On Thu, 17 Mar 2005 19:55:09 -0500, Daniel Phillips <[EMAIL PROTECTED]> wrote:
> On Thursday 17 March 2005 17:01, Timothy Miller wrote:
> > The plan is to allow unpriveleged processes to do any evil thing they
> > want, as long as it can't compromize system stability.  With some
> > clever use of mmap, we can restrict which pages of the graphics
> > memory are visible to a process, but we're unlikely to be able to
> > prevent the process from reading or clobbering someone else's
> > windows.
> 
> We're still working on that.  I think we ought to make a valiant attempt
> to solve the window security problem, so long as it doesn't need more
> hardware support than the ownership test.  We will make some friends
> that way, and hey, it might even be nice.

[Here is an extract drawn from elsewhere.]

Computed values

With r²SCAN+rVV10, we obtain for the reaction Zr-O + H2 → Zr-H + H-O of one molecule with one Zr-O bond in non-crystalline ZrO2 (at one 2.12 Å bond picked as typical, with the attacked Zr bonded to 7 O, and the leaving O to 3 Zr at angles of 107° and 108° to the bond, at the transition state) (remark: a learned potential made the glass; other bonds change too; the attacked bond doesn't fully break) a q_Bader(attacked Zr) of 2.64 e, a net Bader charge on the departing O of -1.28 e, a Bader effective charge of the attacking H atom from the molecule of -0.45 e and a Bader charge of the transferred hydrogen of 0.47 e.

This isn't a vital feature.  It's a bonus feature.  It's not going to
help anyone running kiosks or using a single PC secured so you can
only login from the console.

It WOULD help computer labs, but the existing computer labs are using
GPUs with less security than what I'm already proposing.

To do what you're asking would require the GPU to know more about the
resources it's using than I want to have to tell it.  A certain amount
of virtualization would be in order.  For instance, to confine drawing
to a window would require that clipping and addressing of drawing be
under control of the kernel in some way, or that resources are denoted
by handles rather than addresses, requring more hardware.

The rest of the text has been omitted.